We now need to define the notions of correctness and semantic security for the scheme
The correctness property guarantees that if the tuple $(x, w)$ is a valid relation, the decryption algorithm will return the correct message $m$.
The semantic security property guarantees that if $x$ is not in the language $L$ and if I have two different messages $m_0$ and $m_1$ encrypted under a statement $x$ that is not in the language, the generated ciphertexts are computationally undistinguishable. Under this property, nobody should be able to tell whether these ciphertexts correspond to an encryption of $m_0$ or $m_1$.
This second security property holds only if $x \notin L$. If $x$ is in the language $L$, this property doesn’t hold anymore, i.e., ppl can break the semantic security and learn the message behind the ciphertext.
So now, let’s go back to our attempt at building witness encryption, which started with the KZG commitment scheme.
In that case, the statement $x$ equals the triple $(com, \alpha, \beta)$, and the witness is the opening proof $\pi$. A statement is in the language if an opening proof exists such that the verification algorithm returns true.
The problem is that for any instantly valid triple, there exists an opening; therefore, $x$ is always in the language. This is a problem because, according to the notion of WE defined by [GGSW13], this wouldn’t guarantee semantic security (i.e., that the message is hidden). In other words, under this KZG-based WE scheme, everyone would be able to decrypt the message as long as the triple used as statement $x$ for encryption is in the language $L$. Instead, we want the message to be decryptable only for those who know a valid opening proof $\pi$ for that statement.
To do so, we add the notion of extractability to our WE scheme, as introduced by [GKP+13]. This says that if an adversary can break semantic security for a statement $x$, an extractor can extract the witness $w$ for $x$. This is cool because we kind of extend the semantic security notion of normal WE also to $x$ that are in the language, which is the case for our KZG-based scheme.
That’s why the authors focus their efforts on building an EWE scheme. Also, most of the paper’s content is dedicated to proof that this scheme is actually extractable, which is beyond the scope of our research.
Note that at 1:02:00 of presentation, Nils mentions a possible 2-round Witness Encryption scheme for Arbitrary Statements based on zkSNARKs. In particular, he specifies that this is not an Extractable Witness Encryption but a normal Witness Encryption. Why is that the case? At 0:05:30 in the presentation, he claims that the semantic security of WE holds when you are working with a language in which it is hard to decide whether $x$ is in the language or not and I think this applies to zkSNARKs.
Conclusions
After reading the paper, the main questions that I’ve been asking myself is if there are other applications that we can built other than Laconic Oblivious Transfer out of the Extractable WE for KZG commitments.

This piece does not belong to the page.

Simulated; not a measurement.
{"formula": "CaBi2O4", "space_group": "C2/c", "property": "electric field gradients and quadrupole couplings", "method": {"name": "r²SCAN", "program": "dft", "known_error": "In our tests on 74 crystals, 83 quadrupole couplings of various elements lay typically 10% from the measured ones, and within 25% four times in five, though small ones can be far off."}, "notes": ["The gradients are for atoms at rest. Vzz is the tensor's principal value of largest size. A coupling is the size of eQVzz/h, for the isotope's tabulated quadrupole moment Q (Stone, IAEA, INDC(NDS)-0833, 2021, and for Bi arXiv:2503.19488). A site's number counts its element's sites in the structure's order. The gradients are calculated with harder PAW data than usual, which can change the gradients at elements other than Bi by about a tenth.", "Spin–orbit coupling is left out, which can move the gradients at and beside Bi. In our tests it moved some heavy elements' by next to nothing, and Bi's in Bi₂Se₃ by over half.", "The remaining notes are on the crystal's structure and ground state.", "With spin–orbit coupling a gap in r²SCAN is usually too narrow, so it needn't be nearer the real one than the gap without."], "caution": "Some of these results are doubtful; see the notes after them.", "values": {"sites": {"Ca1": {"Vzz_1e21_V_per_m2": -3.23, "asymmetry": 0.86, "isotope": "43Ca", "quadrupole_coupling_size_MHz": 3.19, "highest_NQR_line_MHz": 0.63}, "Ca2": {"Vzz_1e21_V_per_m2": 3.81, "asymmetry": 0.64, "isotope": "43Ca", "quadrupole_coupling_size_MHz": 3.76, "highest_NQR_line_MHz": 0.77}, "Bi1": {"Vzz_1e21_V_per_m2": -65.1, "asymmetry": 0.66, "Vzz_axis": "at 39° to its shortest bond (to O)", "isotope": "209Bi", "quadrupole_coupling_size_MHz": 664, "highest_NQR_line_MHz": 107}, "Bi2": {"Vzz_1e21_V_per_m2": -63.9, "asymmetry": 0.51, "Vzz_axis": "at 35° to its shortest bond (to O)", "isotope": "209Bi", "quadrupole_coupling_size_MHz": 652, "highest_NQR_line_MHz": 106}, "Bi3": {"Vzz_1e21_V_per_m2": 62.9, "asymmetry": 0.88, "Vzz_axis": "at 86° to its shortest bond (to O)", "isotope": "209Bi", "quadrupole_coupling_size_MHz": 642, "highest_NQR_line_MHz": 99.9}, "Bi4": {"Vzz_1e21_V_per_m2": -60.3, "asymmetry": 0.27, "Vzz_axis": "at 53° to its shortest bond (to O)", "isotope": "209Bi", "quadrupole_coupling_size_MHz": 615, "highest_NQR_line_MHz": 102}, "O1": {"Vzz_1e21_V_per_m2": 7.34, "asymmetry": 0.61, "isotope": "17O", "quadrupole_coupling_size_MHz": 4.55, "highest_NQR_line_MHz": 1.28}, "O2": {"Vzz_1e21_V_per_m2": -5.94, "asymmetry": 0.75, "isotope": "17O", "quadrupole_coupling_size_MHz": 3.67, "highest_NQR_line_MHz": 1.01}, "O3": {"Vzz_1e21_V_per_m2": 7.34, "asymmetry": 0.23, "isotope": "17O", "quadrupole_coupling_size_MHz": 4.54, "highest_NQR_line_MHz": 1.35}, "O4": {"Vzz_1e21_V_per_m2": 7.47, "asymmetry": 0.32, "isotope": "17O", "quadrupole_coupling_size_MHz": 4.63, "highest_NQR_line_MHz": 1.36}, "O5": {"Vzz_1e21_V_per_m2": 7.35, "asymmetry": 0.11, "isotope": "17O", "quadrupole_coupling_size_MHz": 4.55, "highest_NQR_line_MHz": 1.36}, "O6": {"Vzz_1e21_V_per_m2": 7.38, "asymmetry": 0.43, "isotope": "17O", "quadrupole_coupling_size_MHz": 4.57, "highest_NQR_line_MHz": 1.32}, "O7": {"Vzz_1e21_V_per_m2": -5.84, "asymmetry": 0.81, "isotope": "17O", "quadrupole_coupling_size_MHz": 3.62, "highest_NQR_line_MHz": 0.987}, "O8": {"Vzz_1e21_V_per_m2": 9.08, "asymmetry": 0.4, "isotope": "17O", "quadrupole_coupling_size_MHz": 5.62, "highest_NQR_line_MHz": 1.64}}}, "structure": {"cell": {"a": 16.814, "b": 11.64, "c": 12.342, "beta": 125.02}, "sites": [["Ca", "8f", 0.0469, 0.1007, 0.4188], ["Ca", "8f", 0.2066, 0.2129, 0.3365], ["Bi", "8f", 0.0624, 0.4065, 0.4395], ["Bi", "8f", 0.0844, 0.26, 0.9888], ["Bi", "8f", 0.1472, 0.0976, 0.7683], ["Bi", "8f", 0.1911, 0.4618, 0.7844], ["O", "8f", 0.004, 0.1069, 0.9242], ["O", "8f", 0.0597, 0.3657, 0.6054], ["O", "8f", 0.0644, 0.2834, 0.1392], ["O", "8f", 0.1019, 0.062, 0.2844], ["O", "8f", 0.1452, 0.2722, 0.4532], ["O", "8f", 0.1873, 0.0826, 0.6356], ["O", "8f", 0.2002, 0.4899, 0.6216], ["O", "8f", 0.2239, 0.1844, 0.1595]], "relaxed_in": "r²SCAN", "starting_structure": "a calculated one from the Materials Project"}, "ground_state": {"method": "r²SCAN", "program": "dft", "energy_above_hull_meV_per_atom": 0, "magnetic_order": "none"}, "notes_on_the_results": {"notes": ["By Löwdin's projections, Bi1's p orbital along the axis of Vzz holds 0.79 electrons, and the two across it 0.56 each on average; Bi2's p orbital along the axis of Vzz holds 0.78 electrons, and the two across it 0.54 each on average; Bi3's p orbital along the axis of Vzz holds 0.52 electrons, and the two across it 0.66 each on average. These counts move charge from anions to cations, so they compare only between sites with like neighbours, and to about 0.03 electron. In our tests such counts followed large changes of a gradient, but not always those of about 10%.", "Where the asymmetry is near 1, Vzz's sign and axis say little.", "The remaining notes are on the crystal's structure and ground state.", "Learned potentials relaxed some other structures of this formula and put them higher, and DFT didn't calculate them, so one may still be lower.", "The ground state's band edges weren't searched for again with spin–orbit coupling, so its gap with that may be too wide.", "Without spin–orbit coupling, a wide gap in r²SCAN of an oxide of Bi is typically within about 10% of the measured edge of absorption."]}, "run_times": {"this_property": ["r²SCAN single point with electric field gradients (56 atoms, 45 k-points, 800 eV cutoff): 91 s on 16 vCPUs (AMD EPYC).", "r²SCAN single point (56 atoms, 45 k-points): 47 s on 16 vCPUs (AMD EPYC).", "Together these used 37 vCPU-minutes."]}}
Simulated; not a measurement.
{"reaction": "TiCpCl3 + Si2H6 → Ti(SiH3)CpCl2 + SiH3Cl", "what": "Silylation in the gas: Cl on Ti changes places with SiH3 on the Si of Si2H6.", "abbreviations": {"Cp": "cyclopentadienyl, C5H5"}, "about": "One reaction of two uncharged molecules in the gas. The first is a precursor for atomic layer or chemical vapour deposition, a fragment of one or the product of its earlier exchanges, and the other a co-reactant, etchant, by-product or radical that it may meet. Such reactions run where doses overlap, and are only analogues of those on a surface. The reaction was listed by rule, so the same pair may react faster in another way, and its molecules may never have been made. Each is taken as a monomer, though some, such as BH3 and many of Al's, dimerise. Formulas show which atoms are joined, and no multiple bonds.", "method": {"program": "PySCF 2.15.1, in Gaussian basis sets with density fitting. Elements beyond Kr have scalar-relativistic core potentials, and lighter ones no relativity.", "search": "The learned potential OrbMol-v2 searched each molecule's shapes, conformers and spins. It sought the path from random guesses with the bonds half made, and by drawing the free molecules together, and followed each saddle down on both sides. Isomers of one complex are taken to interconvert freely.", "structures": "The lowest few forms of each molecule and the lowest path's saddles were relaxed in ωB97X-D3(BJ), in def2-TZVP with def2-SVP on C and H. So were that path's intermediates, and the reactants' complex and the deepest one where the potential binds them by over 34 kJ/mol, in one whole spin. That functional also gave the harmonic vibrations (by finite differences), the dipoles, the Hirshfeld charges and the Mayer bond orders.", "energies": "Single points on those structures in def2-TZVPD, with no counterpoise correction. ωB97M-V is the main method, and each molecule has the spin that is lowest in it. Open shells are unrestricted, and so is a singlet saddle or d complex where ωB97X-D3(BJ) finds that lower. Those states were tested for stability only in that functional, from which the others start. r²SCAN has no exact exchange, and usually puts barriers too low. Spin–orbit coupling is left out, but for the levels of free O, OH and halogen atoms, which are from separate first-order PBE0 runs in our DFT code.", "CCSD(T)": "On restricted Hartree–Fock orbitals with a frozen core, in def2-TZVPP, plus MP2's change on going to def2-QZVPP. It isn't extrapolated to a complete basis. Transition metals' outer s and p shells, and the d shells of Ga to Br and In to I, are correlated in these valence bases with no counterpoise correction, which overbinds their saddles and complexes (by 9 to 26 kJ/mol, or 16 to 39%, in three tests in MP2).", "thermal_terms": "Ideal gases at 1 bar, of rigid rotors with unscaled harmonic vibrations, each in one conformer. The entropy of modes under about 100 cm⁻¹ is damped by Grimme's formula. All the methods share these terms.", "rates": "Transition-state theory from the free reactants over each saddle, with Eckart's tunnelling. That is in series with their meeting, as hard spheres 5 Å across, and with the products' parting, by detailed balance with such a meeting (or for a single product, with its falling apart at kT/h). They're forward rates, in the limit of high pressure, with any complex in a steady state. An error of 10 kJ/mol changes one eightfold at 300 °C. The shared entropies' error can be tenfold too, and isn't in the spread."}, "known_errors": ["Against measurements on small molecules, ωB97M-V missed three of our five marks. Its reaction enthalpies are off by 7 kJ/mol on average (8%) in 27 cases with no transition metal, which passed, and by 20 (24%) in 14 with one, which missed. Its 16 rates of abstraction are off threefold on average, which passed. Its 12 other rates are off twentyfold, and their changes between like cases by 106%, which missed. The worst are its only two of transition metals: Ti(NMe2)4 with NH3 is ten million times too slow, for no known reason, and Fe(CO)4 with H2, which changes spin, 20,000 times too fast. Its 20 activation energies are off by 7 kJ/mol (42%), which missed. In that order CCSD(T), which lacks that Ti case, is off by 6%, 16%, elevenfold, eightfold and 21%. Four more cases have no calculated rate. Nearly all the rates are of silanes and germanes, and none is of Mo, W, Ru, Rh or Ir, nor of an exchange between centres, a silylation, an addition to an oxo or a transfer of O.", "In 47 random cases with a rate, most of them small, a separate search from other random starts gave one over ten times higher in 1 (2%), by 300,000 times, and over ten times lower in 2."], "molecules": {"TiCpCl3": {"spin": "singlet", "reacting_bonds": ["Ti–Cl 2.21 Å, order 1.14"], "charges_e": ["Ti +0.35"], "dipole_D": 4.82, "symmetry_number": 1}, "Si2H6": {"spin": "singlet", "reacting_bonds": ["Si–Si 2.33 Å, order 0.95"], "charges_e": ["Si +0.20"], "dipole_D": 0.0, "symmetry_number": 6}, "Ti(SiH3)CpCl2": {"spin": "singlet", "reacting_bonds": ["Ti–Si 2.51 Å, order 0.91"], "charges_e": ["Ti +0.27"], "dipole_D": 4.17, "symmetry_number": 1}, "SiH3Cl": {"spin": "singlet", "reacting_bonds": ["Si–Cl 2.05 Å, order 1.13"], "charges_e": ["Si +0.34"], "dipole_D": 1.34, "symmetry_number": 3}}, "reaction_enthalpy_at_298_K_kJ_mol": {"ωB97M-V": 34.1, "PW6B95-D3(BJ)": 46.7, "PBE0-D3(BJ)": 51.0, "r²SCAN-D4": 63.3, "CCSD(T)": 47.2, "range": "29.2 kJ/mol, 60% of their mean size", "signs": "agree"}, "of_which_zero_point_kJ_mol": 2.3, "reaction_entropy_at_298_K_J_mol_K": -14.4, "ωB97M-V_reaction_free_energy_at_1_bar_kJ_mol": {"100 °C": 39.8, "200 °C": 41.8, "300 °C": 43.9, "400 °C": 46.1}, "paths": [{"whole_spin": "singlet", "tries": 192, "path": "The lowest found. A lower one may exist.", "stages": [{"saddle_between": "the reactants' complex and the products' complex, by descents in DFT", "imaginary_mode_cm-1": "333i", "enthalpy_over_the_free_reactants_at_298_K_kJ_mol": {"ωB97M-V": 190.2, "PW6B95-D3(BJ)": 168.8, "PBE0-D3(BJ)": 181.0, "r²SCAN-D4": 193.3, "range": "24.5 kJ/mol, 13% of their mean size", "signs": "agree"}, "of_which_zero_point_kJ_mol": 7.5, "entropy_at_298_K_J_mol_K": -199.4, "parting": ["Ti–Cl 2.45 Å, order 0.69", "Si–Si 2.62 Å, order 0.48"], "forming": ["Ti–Si 2.70 Å, order 0.56", "Si–Cl 2.38 Å, order 0.53"], "other_bonds_between_the_two": ["Ti–Si 2.93 Å, order 0.25"], "charge_on_the_first_reactants_atoms_e": 0.04, "structure_Å": "Ti 0.00 0.00 0.00; C -2.10 1.02 -0.03; H -2.48 1.33 -1.00; C -1.26 1.79 0.81; H -0.90 2.80 0.60; C -0.93 1.01 1.94; H -0.27 1.30 2.76; C -1.52 -0.26 1.78; H -1.41 -1.11 2.45; C -2.24 -0.26 0.55; H -2.78 -1.11 0.13; Cl 0.27 -2.36 0.60; Cl 1.94 0.37 1.03; Cl 0.48 1.43 -1.71; Si -0.29 -1.35 -2.32; H -0.71 -2.78 -2.38; H 0.37 -0.95 -3.59; H -1.57 -0.61 -2.17; Si 1.93 -1.93 -1.06; H 2.91 -2.30 -0.01; H 2.59 -0.83 -1.82; H 1.69 -3.10 -1.93"}]}], "rates": {"°C": [100, 200, 300, 400], "log10_rate_constant_cm3_per_molecule_and_s": {"ωB97M-V": [-43.4, -37.6, -33.8, -31.1], "PW6B95-D3(BJ)": [-40.4, -35.3, -31.9, -29.4], "PBE0-D3(BJ)": [-42.1, -36.6, -33.0, -30.4], "r²SCAN-D4": [-43.9, -38.0, -34.1, -31.3], "range": [3.5, 2.7, 2.2, 1.9]}, "ωB97M-V_log10_chance_per_collision": [-33.9, -28.2, -24.4, -21.7], "ωB97M-V_limited_at_300_°C_by": "a saddle", "ωB97M-V_tunnelling_factor_at_the_highest_saddle": [1.1, 1.0, 1.0, 1.0]}, "run_times": ["search over shapes, conformers and spins, with the learned potential OrbMol-v2, 4 runs (5 to 17 atoms): 12 to 84 s each on 4 vCPUs (AMD EPYC, Intel Xeon).", "ωB97X-D3(BJ) relaxations and vibrations, and single points in four functionals, in PySCF, 2 runs (14 to 17 atoms): 940 to 1,382 s each on 8 vCPUs (AMD EPYC).", "ωB97X-D3(BJ) relaxations and vibrations, and single points in four functionals, in PySCF, 2 runs (5 to 8 atoms): 37 to 60 s each on 4 vCPUs (AMD EPYC).", "search for a reaction's path, with the learned potential OrbMol-v2, 2 runs (22 atoms): 1,211 to 1,534 s each on 16 vCPUs (AMD EPYC).", "ωB97X-D3(BJ) saddle search and vibrations, and single points in four functionals, in PySCF (22 atoms): 4,801 s on 16 vCPUs (AMD EPYC).", "CCSD(T) in a triple-zeta basis, and MP2 in that and a quadruple-zeta one, in PySCF, 2 runs (14 to 17 atoms): 2,905 to 5,868 s each on 32 vCPUs (AMD EPYC, Intel Xeon).", "CCSD(T) in a triple-zeta basis, and MP2 in that and a quadruple-zeta one, in PySCF, 2 runs (5 to 8 atoms): 24 to 59 s each on 4 vCPUs (AMD EPYC)."]}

One of the most interesting application is to reduce round of interactions in multi-party applications and, more specifically, private set intersections (PSI) protocols. Ideas in this direction have been proposed by Cursive team, for job matching, by Ingonyama, for fog of war games and by Yiğit Kılıçoğlu, for dark chess.
Another compelling use case is to built 2-round Witness Encryption scheme for Arbitrary Statements based on zkSNARKs as mentioned by the author of the paper at 1:02:00 of his presentation but I’m not sure whether a) this is anywhere useful b) WE is overkill.